Support Questions
Find answers, ask questions, and share your expertise

Encoding Python script in NiFi behaving differently than in console

Encoding Python script in NiFi behaving differently than in console

New Contributor

Hello all, I am having some issues with encodings in flow files and I'm truly stumped. I have some flow files that have invalid UTF-8 characters present and when I attempt to read them in to my Python script as 

 

flow_file = sys.stdin.read()

 

it fails with the error "'utf-8' codec can't decode byte 0xd1 in position 25729: invalid continuation byte". When I grabbed the full content of the flow file and ran it in my local Python console, it appeared to fix the issue. Specifically, 

 

import unidecode
string = """PIÑEDA""" # example string, not content of flow file
unidecode.unidecode(string)
Out[28]: 'PINEDA'

 

works just fine.
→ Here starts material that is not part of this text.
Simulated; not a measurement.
{"formula": "AlF3", "space_group": "R-3c", "property": "a dopant's or impurity's charge states, levels and formation energy", "of": {"defect": "interstitial As"}, "series": ["Guests between the atoms in AlF3 (R-3c)", "As between the atoms in different crystals"], "results": {"r²SCAN": {"method": {"name": "r²SCAN supercell at one k-point, searched from several starting structures in PBEsol, corrected for its size, and set against HSE06's band edges", "program": "VASP 6.6.1 for the supercells and the alignment of the band edges, and our DFT code for the host's permittivities, gap in HSE06 and competing phases, with our own scripts for the search, the relaxations and the size correction", "known_error": "As it's run here, against 10 measured levels of interstitials (all in Si or Ge), this method was 0.08 eV off on average, or 7% of the gap (18% at worst), where guessing mid-gap is 27% off. Any that it didn't find in the gap (2) count as at its edge. That passed our mark. The tests of the method as it's run here weren't blind: the calculation, and our rules for which values count, were refined after results on those cases had been seen, though nothing was fitted to them. Formation energies were checked only for 8 interstitial 3d metals in Si, and were 0.43 eV (16%) from measured ones on average, and mostly too low.", "formation_energies": "They are VASP's, and aren't shifted to our DFT code's, since no repeat in that code gave one. Only one of the host's elements is set by our DFT code's formation energy of the host. VASP's PAW files here are lighter, and on 247 binary compounds such files' formation energies differed from our DFT code's by 2% on average, but by up to 0.6 eV an ion in oxides."}, "values": {"stable_charges": null, "transition_levels": null, "formation_energy_with_fermi_level_at_valence_band_top_eV": null, "formation_energy_with_fermi_level_in_mid_gap_eV": null}}, "HSE06": {"method": {"name": "HSE06 supercell at one k-point, with the atoms relaxed from where r²SCAN left them after a search in PBEsol, and also from where the other hybrid did, and corrected for its size", "program": "Our DFT code, after the semilocal runs in VASP 6.6.1, with our own scripts for the search, the relaxations and the size correction", "known_error": "As it's run here, against 9 measured levels of interstitials (all in Si or Ge), this method was 0.13 eV off on average, or 12% of the gap (28% at worst), where guessing mid-gap is 26% off. Any that it didn't find in the gap (2) count as at its edge. That missed our pass mark, since it lacked over a fifth of the levels. It gave no value for 1 more. The tests of the method as it's run here weren't blind: the calculation, and our rules for which values count, were refined after results on those cases had been seen, though nothing was fitted to them."}, "values": {"stable_charges": null, "transition_levels": null}}, "DD-RSH-CAM": {"method": {"name": "DD-RSH-CAM supercell at one k-point, with the atoms relaxed from where r²SCAN left them after a search in PBEsol, and also from where the other hybrid did, and corrected for its size", "program": "Our DFT code, after the semilocal runs in VASP 6.6.1, with our own scripts for the search, the relaxations and the size correction", "known_error": "As it's run here, against 9 measured levels of interstitials (all in Si or Ge), this method was 0.23 eV off on average, or 20% of the gap (54% at worst), and mostly too high, where guessing mid-gap is 26% off. Any that it didn't find in the gap (2) count as at its edge. That missed our pass mark, since it lacked over a fifth of the levels. It gave no value for 1 more. The tests of the method as it's run here weren't blind: the calculation, and our rules for which values count, were refined after results on those cases had been seen, though nothing was fitted to them."}, "values": {"stable_charges": null, "transition_levels": null}}}, "agreement": "No functional gave this defect settled charges or levels, so there are none to compare.", "explaining_quantities": {"about": "These are for the first supercell, and the charges that came out stable, except those whose energy is only an estimate. Each functional relaxes from the last one's structure, and stops once it's predicted to gain under 8 meV more, so distances may be a few hundredths of an Å off its own minimum, or still the last one's. One k-point can split bonds that should be equal, by as much as 6% for a soft centre in a narrow gap, and so a splitting of that size doesn't show a real distortion. A guest's move off its site may be false too. Of 364 states in cubic crystals that ended on their sites in r²SCAN in two other supercells, one with four k-points, 33 lie over 0.1 Å off in a cell like this one, and three by 0.3 to 0.9 Å. Orbitals are Kohn–Sham ones at the supercell's one k-point, which misses the band edges, and count from that functional's own valence-band top with no correction for the cell's charge, so they aren't transition levels. The nearest atoms needn't all be bonded.", "host_band_edges_on_r²SCAN's_structure_with_the_mean_potentials_aligned": {"r²SCAN": {"valence_band_top_eV": 0.0, "conduction_band_bottom_eV": 9.08}, "HSE06": {"valence_band_top_eV": -1.18, "conduction_band_bottom_eV": 9.34}}, "r²SCAN": {"moments_and_shares": "within VASP's atomic spheres", "by_charge": {"+3": {"is_settled": false, "nearest_atoms_Å": {"F": [2.07, 2.08, 2.1, 2.1, 2.11, 2.12]}, "largest_move_of_a_host_atom_Å": 0.21, "the_cell's_moment_μB": 0, "highest_filled_orbital": {"eV": -0.26, "percent_on_the_guest": 0}, "lowest_empty_orbital": {"eV": 5.53, "percent_on_the_guest": 67}}, "+2": {"is_settled": false, "no_atom_moved_in_this_functional": true, "nearest_atoms_Å": {"F": [2.08, 2.09, 2.09, 2.58, 2.59, 2.59, 2.59, 2.59, 2.59]}, "largest_move_of_a_host_atom_Å": 0.15, "the_cell's_moment_μB": 1, "moment_on_the_guest_μB": 0.52, "highest_filled_orbital": {"eV": 3.94, "percent_on_the_guest": 69}, "lowest_empty_orbital": {"eV": 5.98, "percent_on_the_guest": 68}}, "+1": {"is_settled": false, "no_atom_moved_in_this_functional": true, "nearest_atoms_Å": {"F": [2.13, 2.13, 2.13, 2.68]}, "largest_move_of_a_host_atom_Å": 0.22, "the_cell's_moment_μB": 0, "highest_filled_orbital": {"eV": 5.32, "percent_on_the_guest": 71}, "lowest_empty_orbital": {"eV": 6.9, "percent_on_the_guest": 68}}, "0": {"is_settled": false, "nearest_atoms_Å": {"F": [1.79, 2.63], "Al": [2.28, 2.29]}, "largest_move_of_a_host_atom_Å": 1.97, "the_cell's_moment_μB": 1, "moment_on_the_guest_μB": 0.43, "highest_filled_orbital": {"eV": 4.09, "percent_on_the_guest": 66}, "lowest_empty_orbital": {"eV": 6.02, "percent_on_the_guest": 70}}, "-1": {"is_settled": false, "nearest_atoms_Å": {"F": [1.9, 2.67], "Al": [2.27, 2.29]}, "largest_move_of_a_host_atom_Å": 2.01, "the_cell's_moment_μB": 0, "highest_filled_orbital": {"eV": 5.42, "percent_on_the_guest": 64}, "lowest_empty_orbital": {"eV": 8.71, "percent_on_the_guest": 52}}, "-2": {"is_settled": false, "nearest_atoms_Å": {"Al": [2.28, 2.29], "F": [2.7, 2.76, 2.78, 2.78, 2.82]}, "largest_move_of_a_host_atom_Å": 2.64, "the_cell's_moment_μB": 1, "moment_on_the_guest_μB": 0.41, "highest_filled_orbital": {"eV": 5.99, "percent_on_the_guest": 68}, "lowest_empty_orbital": {"eV": 7.73, "percent_on_the_guest": 67}}}}, "HSE06": {"moments_and_shares": "Hirshfeld's and Voronoi's, in our DFT code", "by_charge": {"+3": {"is_settled": false, "nearest_atoms_Å": {"F": [1.98, 1.98, 1.99, 2.12, 2.12, 2.13]}, "largest_move_of_a_host_atom_Å": 0.28, "the_cell's_moment_μB": 0, "highest_filled_orbital": {"eV": 0.07, "percent_on_the_guest": 27}, "lowest_empty_orbital": {"eV": 7.89, "percent_on_the_guest": 54}}, "+2": {"is_settled": false, "nearest_atoms_Å": {"F": [2.07, 2.07, 2.07, 2.59]}, "largest_move_of_a_host_atom_Å": 0.15, "the_cell's_moment_μB": 1, "moment_on_the_guest_μB": 0.69, "highest_filled_orbital": {"eV": 4.5, "percent_on_the_guest": 61}, "lowest_empty_orbital": {"eV": 7.47, "percent_on_the_guest": 62}}, "+1": {"is_settled": false, "nearest_atoms_Å": {"F": [2.11, 2.12, 2.12, 2.67]}, "largest_move_of_a_host_atom_Å": 0.22, "the_cell's_moment_μB": 0, "highest_filled_orbital": {"eV": 6.09, "percent_on_the_guest": 62}, "lowest_empty_orbital": {"eV": 8.72, "percent_on_the_guest": 56}}, "0": {"is_settled": false, "nearest_atoms_Å": {"F": [1.77, 2.61], "Al": [2.27, 2.29]}, "largest_move_of_a_host_atom_Å": 1.99, "the_cell's_moment_μB": 1, "moment_on_the_guest_μB": 0.68, "highest_filled_orbital": {"eV": 4.76, "percent_on_the_guest": 63}, "lowest_empty_orbital": {"eV": 7.58, "percent_on_the_guest": 61}}, "-1": {"is_settled": false, "nearest_atoms_Å": {"F": [1.88, 2.67], "Al": [2.28, 2.28]}, "largest_move_of_a_host_atom_Å": 2.0, "the_cell's_moment_μB": 0, "highest_filled_orbital": {"eV": 6.2, "percent_on_the_guest": 58}, "lowest_empty_orbital": {"eV": 10.48, "percent_on_the_guest": 40}}, "-2": {"is_settled": false,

But, when I attempt this in an ExecuteStreamCommand Python script

 

#!/usr/bin/python3

import sys
import unidecode

try:
    flow_file = sys.stdin.read()
    sys.stdout.write(flow_file)
except UnicodeDecodeError as e:
    flow_file = unidecode.unidecode(sys.stdin.read())
    sys.stdout.write(flow_file)

 

 it produces no error, but returns a 0 byte file in the output stream. 

Why is that the code works differently on my local vs in NiFi, and how do I fix this?